Together the three factors outlined above persuade me that there ought to be another curial officer to case manage and determine the liability hearing in this case for the fourth defendant. For that reason, I will recuse myself on the present application by Mrs Durolek.
Remitted costs determination
I must also resolve the costs issues as remitted by the Court of Appeal in Durolek v Pier [No 2]. To the extent that I need to deal with any specific unresolved costs issues, I afforded the plaintiff's lawyers the opportunity to put before me written materials by submission that the plaintiff's costs be other than made to abide the cause to ultimately be determined by another judge on Mrs Durolek's civil liability trial in this action.
I allowed the plaintiff's lawyers until Friday, 8 November 2019 to put a brief written submission as regards specific costs orders in terms of the remission order of the Court of Appeal to me. I extended a similar opportunity to respond to the lawyers for the fourth defendant until 20 November 2019, on the basis that any differences over costs orders could be dealt with on the papers by me.
For completeness, I note that earlier springing orders remain in effect as against the first, second and third defendants, as do the freezing orders issued in this action and augmented from time to time as against all defendants, including against Mrs Durolek.
Having now received and considered the parties' respective further written submissions on costs, I remain of the prima facie view as I had expressed it to counsel on 29 October 2019, namely, that all costs issues not otherwise specifically dealt with already as between the plaintiff and the fourth defendant prior to Mrs Durolek's successful appeal should be made to stand in the cause of the liability trial that now pends against her.
I also indicated to counsel on 29 October 2019 that such 'in the cause' orders would not vary, detract from or impinge in any way against the force and effect of earlier specific costs orders that had already issued as against the fourth defendant upon any prior interlocutory applications as already determined.

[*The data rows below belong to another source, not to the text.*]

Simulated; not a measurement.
{"formula": "SrYGa3O7", "space_group": "Cmm2", "property": "Seebeck coefficient against doping and temperature", "of": {"carriers": "electrons"}, "method": {"name": "Boltzmann equation at a constant relaxation time, on HSE06's bands with spin–orbit coupling, as our own script fitted them to its levels and r²SCAN's", "program": "The DFT code and BoltzTraP2 26.3.1", "known_error": "In our only tests with gaps over 1 eV in r²SCAN, on three oxides and TiCoSb, whose gaps reach 2.2 eV, it fell short of all 14 measured coefficients, typically by a third."}, "notes": ["BoltzTraP2 interpolated the bands from 102 k-points that symmetry leaves distinct, and misses further points near the edges by about 2 meV.", "Each mass is that of one parabolic band with as many electrons and the same conductivity or Seebeck coefficient.", "The values without an axis are for grains of all orientations side by side.", "While one sign of carrier conducts, the coefficient depends on how the relaxation time changes with energy, and not on its length. The second set of values has scattering in proportion to the density of states, which in doped crystals missed measurements by more, nearly always falling short, and sometimes had the wrong sign.", "The highest power factor is sought among the dopings of 10¹⁷ to 10²¹ per cm³ that give the coefficient the carriers' own sign, and leave the Fermi level within 0.5 eV of the gap.", "Doping only moves the Fermi level in the static crystal's bands, which is crude at 10²¹ per cm³. Phonon drag and polarons are left out, and whether the crystal can be so doped or so heated isn't calculated.", "The remaining notes are on the crystal's structure and ground state.", "The gap in r²SCAN is typically 20 to 30% too narrow, by our tests."], "caution": "Some of these results are doubtful; see the notes after them.", "values": {"net_doping_per_cm3": [1e+18, 1e+19, 1e+20, 1e+21], "seebeck_coefficient_microvolt_per_K": {"300 K": [-374, -186, -55, null], "600 K": [-464, -270, -104, null], "900 K": [-518, -322, -143, null]}, "seebeck_coefficient_with_scattering_by_density_of_states_microvolt_per_K": {"300 K": [-324, -144, -34, null], "600 K": [-414, -222, -68, null], "900 K": [-466, -271, -99, null]}, "seebeck_coefficient_by_axis_microvolt_per_K": {"a": {"300 K": [-374, -186, -56, null], "600 K": [-464, -270, -104, null], "900 K": [-518, -322, -143, null]}, "b": {"300 K": [-374, -186, -56, null], "600 K": [-464, -270, -104, null], "900 K": [-518, -322, -143, null]}, "c": {"300 K": [-374, -186, -55, null], "600 K": [-464, -269, -104, null], "900 K": [-517, -321, -143, null]}}, "conductivity_over_relaxation_time_1e18_per_ohm_m_s": {"300 K": [0.07, 0.7, 6.5, null], "600 K": [0.068, 0.67, 6.4, null], "900 K": [0.066, 0.65, 6.2, null]}, "conductivity_over_relaxation_time_by_axis_1e18_per_ohm_m_s": {"a": {"300 K": [0.069, 0.68, 6.4, null], "600 K": [0.067, 0.66, 6.3, null], "900 K": [0.064, 0.64, 6.2, null]}, "b": {"300 K": [0.072, 0.71, 6.7, null], "600 K": [0.07, 0.69, 6.6, null], "900 K": [0.067, 0.67, 6.4, null]}, "c": {"300 K": [0.07, 0.69, 6.5, null], "600 K": [0.067, 0.67, 6.3, null], "900 K": [0.065, 0.65, 6.2, null]}}, "fermi_level_above_the_conduction_band_bottom_eV": {"300 K": [-0.05, 0.03, 0.19, null], "600 K": [-0.15, -0.02, 0.18, null], "900 K": [-0.27, -0.09, 0.15, null]}, "conductivity_mass_in_electron_masses": {"300 K": [0.4, 0.41, 0.43, null], "600 K": [0.42, 0.42, 0.44, null], "900 K": [0.43, 0.43, 0.45, null]}, "seebeck_mass_in_electron_masses": {"300 K": [0.39, 0.39, 0.4, null], "600 K": [0.4, 0.4, 0.41, null], "900 K": [0.4, 0.4, 0.41, null]}, "highest_power_factor_over_relaxation_time_1e10_W_per_m_K2_s": {"300 K": 2.6, "600 K": 7.1, "900 K": 13}, "doping_at_that_power_factor_per_cm3": {"300 K": 2e+19, "600 K": 6e+19, "900 K": 1e+20}, "seebeck_coefficient_at_that_power_factor_microvolt_per_K": {"300 K": -130, "600 K": -134, "900 K": -138}, "gap_of_these_bands_eV": 4.98}, "structure": {"cell": {"a": 11.073, "b": 11.364, "c": 5.239}, "sites": [["Sr", "4e", 0, 0.1617, 0], ["Y", "4d", 0.341, 0, 0.0263], ["Ga", "4c", 0.25, 0.25, 0.4991], ["Ga", "4d", 0.1512, 0, 0.4743], ["Ga", "4e", 0, 0.3602, 0.5438], ["O", "2a", 0, 0, 0.3374], ["O", "2b", 0, 0.5, 0.7273], ["O", "4d", 0.1614, 0, 0.8153], ["O", "4e", 0, 0.3762, 0.2001], ["O", "8f", 0.1265, 0.2899, 0.7108], ["O", "8f", 0.2239, 0.1216, 0.2901]], "relaxed_in": "r²SCAN", "starting_structure": "a calculated one from the Materials Project"}, "ground_state": {"method": "r²SCAN", "program": "dft", "energy_above_hull_meV_per_atom": 30, "magnetic_order": "none"}, "notes_on_the_results": {"notes": ["The bands are r²SCAN's, corrected by a fit to HSE06's own levels at 38 k-points. Near the edges the fit misses a point that is left out of it by about 3 meV, on average.", "The bands have a gap of 4.98 eV, against a gap of 3.91 eV in r²SCAN with spin–orbit coupling.", "Within 0.3 eV of their bottom, the conduction bands have minima at Γ (one valley).", "A null Seebeck coefficient at one doping is where the Fermi level would lie over 0.5 eV beyond the gap, which wasn't calculated."]}, "run_times": {"this_property": ["r²SCAN+SOC single point with band energies, 5 runs (24 atoms, 24 k-points): from 10 s (bands at 4 k-points) to 1.9 min (bands at 70 k-points) on 16 vCPUs, summing to 5.0 min.", "Gaussian-process model of a hybrid's correction to the bands, 3 runs: 1 s each on 4 vCPUs (Intel Xeon), summing to 3 s.", "HSE06+SOC single point with band energies, 5 runs (24 atoms, 16 k-points, bands at 6 k-points, light settings): 2.3 to 4.7 min each on 32 vCPUs (Intel Xeon), summing to 18 min.", "BoltzTraP2, band interpolation and Boltzmann transport (24 atoms, 38 bands, 102 irreducible k-points): 6 s on 4 vCPUs (Intel Xeon).", "BoltzTraP2, band interpolation and search for valleys (24 atoms, 38 bands, 102 irreducible k-points): 2 s on 4 vCPUs (Intel Xeon).", "Together these used 11 vCPU-hours."]}}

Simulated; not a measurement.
{"formula": "Rb2LiPdF6", "space_group": "I4/mmm", "property": "magnetic ordering temperature, exchange couplings and magnons", "method": {"name": "r²SCAN fit to collinear orders' energies, with a classical Monte Carlo", "program": "The DFT code and UppASD 6.0.2", "known_error": "On insulators in our tests, it came within a quarter of the measured ordering temperature for 8 of 17, and was mostly too high."}, "notes": ["These values belong to the calculated collinear order, which may well not be the real one, and another order would have others.", "The couplings are from the energies of collinear orders, with the relaxed crystal held. 14 runs were made, in cells of up to 40 atoms. The k-meshes have 16 to 32 points.", "The model leaves out anisotropy, which can hold a collinear order against a small gain.", "The Curie–Weiss temperature is much rougher than an ordering temperature, and can have the wrong sign where couplings compete.", "A coupling's neighbours are the number of such pairs that an atom of its first site has, on average.", "With the same couplings, quantum spins S would have mean-field and Curie–Weiss temperatures (S + 1)/S times as large as these classical ones.", "The remaining notes are on the crystal's structure and ground state.", "r²SCAN can choose the wrong magnetic order, or give one to a crystal that really has none."], "caution": "Some of these results are doubtful; see the notes after them.", "structure": {"cell": {"a": 5.852, "c": 8.336}, "sites": [["Rb", "4d", 0, 0.5, 0.25], ["Li", "2a", 0, 0, 0], ["Pd", "2b", 0, 0, 0.5], ["F", "4e", 0, 0, 0.236], ["F", "8h", 0.262, 0.262, 0]], "relaxed_in": "r²SCAN", "starting_structure": "a calculated one from the Alexandria database"}, "values": {"neel_temperature_K": null, "mean_field_temperature_K": null, "curie_weiss_temperature_K": -5.6, "model_keeps_the_order": false, "magnon_bandwidth_meV": null, "mean_spins_with_what_they_induce_μB": {"Pd": 1.0}, "chief_couplings": [{"pair": "Pd–Pd", "distance_Å": 5.85, "neighbours": 4, "spins": "opposed", "J_meV": -0.02}, {"pair": "Pd–Pd", "distance_Å": 5.87, "neighbours": 4, "spins": "opposed", "J_meV": -0.18}, {"pair": "Pd–Pd", "distance_Å": 5.87, "neighbours": 4, "spins": "parallel", "J_meV": -0.16}, {"pair": "Pd–Pd", "distance_Å": 8.28, "neighbours": 2, "spins": "parallel", "J_meV": -0.02}, {"pair": "Pd–Pd", "distance_Å": 8.28, "neighbours": 2, "spins": "parallel", "J_meV": 0.0}]}, "ground_state": {"method": "r²SCAN", "program": "dft", "energy_above_hull_meV_per_atom": 13, "magnetic_order": "antiferromagnetic"}, "notes_on_the_results": {"notes": ["They are fitted to E = −Σ J e·e over pairs of unit vectors, so a positive J favours parallel spins. There are 5 couplings, out to 8.3 Å, which take in those of longer bonds. The fit misses the energies by 0.00 meV per spin, where those energies span 1.3 meV per spin. One of the orders lies 0.54 meV per spin below the calculated order.", "All of one atom's couplings add up to: Pd +0.12 meV. In such a sum each counts as positive where it favours this order. In the model, parallel spins lie 0.79 meV per spin above this order, with the structure held.", "Cooled in UppASD, the model ends in another collinear order, 0.54 meV per spin below this order. That gain is 89.6% of the cooled state's energy. In that state the Pd–Pd pairs at 5.85 Å that are opposed in this order have a mean cosine of +1.00, and the Pd–Pd pairs at 5.87 Å that are parallel in this order have a mean cosine of −1.00.", "In a classical Monte Carlo (UppASD) the cooled state orders at 3.5 K, against 4.7 K in mean field. Since that state isn't the collinear order that was calculated, neither of its temperatures is given as a value.", "The remaining notes are on the crystal's structure and ground state.", "Without a U, the gap in r²SCAN of a compound with moments on an open d shell can be several times too narrow."]}, "run_times": {"this_property": ["r²SCAN single point, 2 runs (20 atoms, 32 k-points, spin-polarised): 8 s each on 4 vCPUs (AMD EPYC).", "r²SCAN single point, 12 runs (40 atoms, spin-polarised): from 5 s to 19 s (both of those: 16 k-points) on 16 vCPUs, summing to 1.7 min.", "UppASD, classical Heisenberg Monte Carlo temperature scan with the model's ground state (2 spins and 16 couplings per cell, supercells of some thousands of spins): 19 s on 16 vCPUs (Intel Xeon).", "Together these used 34 vCPU-minutes."]}}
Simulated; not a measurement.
{"formula": "Ca2Au3Ga4Bi", "space_group": "P-4m2", "property": "orbital make-up of the electronic states", "method": {"name": "r²SCAN, with Löwdin's projections of the states", "program": "our DFT code", "known_error": "In our tests on 61 crystals, our DFT code and VASP agreed within 0.05 eV on a centre and 1 point on a share nine times in ten, but another choice of orbitals often changes a share by 10 to 60% of itself, and typically moves a centre by 0.1 eV, or by 0.3 for an early metal's d and 0.7 for a metal's p."}, "notes": ["Our DFT code projects the states on free atoms' orbitals, made orthogonal by Löwdin's method, and our own script averages over energy, so counts and shares are approximate.", "A shell's centre is the mean energy of the middle 80% of its filled states, over all its element's atoms, and its marks are the means around their 10% and 90% points. Its count includes its share of the bonds, so a formally empty shell has one too.", "Energies are from the Fermi level, and states are counted down to −12 eV, or −17 for Ga 4s, Ga 4p, Bi 6s and Bi 6p. A shell may have gaps between its marks, so its centre is a mean and needn't be a level. Weight in a distant band can pull a mark far out, and the centre too.", "Densities of states are of both spins, and are converged to about 5%, except beside narrow peaks and in dips. Those at the Fermi level are averaged over about 0.1 eV, so beside a steep edge they take in its tail.", "The rest of the states lies in shells that aren't named, such as most elements' outer s, or in no orbital, as between the atoms. Most metals' empty p shells aren't projected on, so their neighbours' counts and shares take in part of that weight.", "The empty d shell of Ca is projected on for the shares, and not for the counts.", "The d shell of Ca is wide enough to take in part of the neighbours' states, so its weight at the Fermi level can be too high.", "These states are calculated without spin–orbit coupling, which would split Au 5d and Bi 6p."], "values": {"filled_shells": {"Au 5d": {"electrons_per_atom": 9.6, "centre_eV": -5.19, "lower_mark_eV": -6.3, "upper_mark_eV": -3.8}, "Ga 4s": {"electrons_per_atom": 1.4, "centre_eV": -6.33, "lower_mark_eV": -9.4, "upper_mark_eV": -1.6}, "Ga 4p": {"electrons_per_atom": 2.5, "centre_eV": -3.2, "lower_mark_eV": -7.7, "upper_mark_eV": -0.5}, "Bi 6s": {"electrons_per_atom": 1.7, "centre_eV": -11.21, "lower_mark_eV": -12.8, "upper_mark_eV": -3.6}, "Bi 6p": {"electrons_per_atom": 3.3, "centre_eV": -4.07, "lower_mark_eV": -7.9, "upper_mark_eV": -1.0}}, "states_at_the_fermi_level_per_eV_per_atom": 0.31, "mean_states_per_eV_per_atom_in_ranges_from_the_fermi_level": {"−1.5 to 0 eV": 0.39, "−0.3 to 0 eV": 0.37, "0 to 0.3 eV": 0.32, "0 to 1.5 eV": 0.33}, "shares_at_the_fermi_level_percent": {"Ga 4p": 47, "Ca 3d": 19, "Au 5d": 7, "Bi 6p": 7, "Ga 4s": 6, "Bi 6s": 1, "the rest": 12}, "states_at_the_fermi_level_per_eV_per_atom_of_its_element": {"Ca 3d": 0.3, "Au 5d": 0.074, "Ga 4s": 0.049, "Ga 4p": 0.36, "Bi 6s": 0.043, "Bi 6p": 0.21}}, "structure": {"cell": {"a": 4.404, "c": 11.221}, "sites": [["Ca", "2g", 0, 0.5, 0.269], ["Au", "1a", 0, 0, 0], ["Au", "2g", 0, 0.5, 0.6242], ["Ga", "1c", 0.5, 0.5, 0.5], ["Ga", "1d", 0, 0, 0.5], ["Ga", "2g", 0, 0.5, 0.8447], ["Bi", "1b", 0.5, 0.5, 0]], "relaxed_in": "r²SCAN", "starting_structure": "a calculated one from the Alexandria database"}, "ground_state": {"method": "r²SCAN", "program": "our DFT code", "energy_above_hull_meV_per_atom": 82, "magnetic_order": "none"}, "notes_on_the_results": {"notes": ["Within 1.5 eV of the Fermi level the density of states, per eV and atom and averaged over about 0.1 eV, is highest (0.47) at −0.70 eV. Within 1.5 eV of the Fermi level it is lowest (0.23) at +0.70 eV."]}, "run_times": {"this_property": ["Our DFT code, r²SCAN single point with density of states, 2 runs (10 atoms, 256 k-points, 1,350-point k-mesh for the density of states): 36 to 40 s each on 16 vCPUs (AMD EPYC).", "Of these, the runs added for the analysis of the shells (methods run: r²SCAN) used 11 vCPU-minutes.", "Of these, the runs added for the analysis of the Fermi level (methods run: r²SCAN) used 9.6 vCPU-minutes.", "A calculation may also rest on runs that weren't added for it."]}}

Counsel for the fourth defendant had frankly accepted that to be the current position at the time and that acceptance remains so, under the subsequent exchange of written submissions.
To the extent that the plaintiff by its submitted Schedule B of 7 November 2019 now seeks special costs orders beyond those as already made, then I would decline now to interfere with interlocutory cost orders as already issued. That would not be appropriate so long after those events were determined.
Some of the interlocutory costs orders previously issued were issued against all defendants jointly. I accept that it is not appropriate now to recraft those earlier orders now for them to be directed specifically as against the fourth defendant.
As regards costs not made the subject of prior orders, they will be made to stand in the eventual cause outcome of the civil liability trial of the fourth defendant, as I have indicated.
I certify that the preceding paragraph(s) comprise the reasons for decision of the Supreme Court of Western Australia.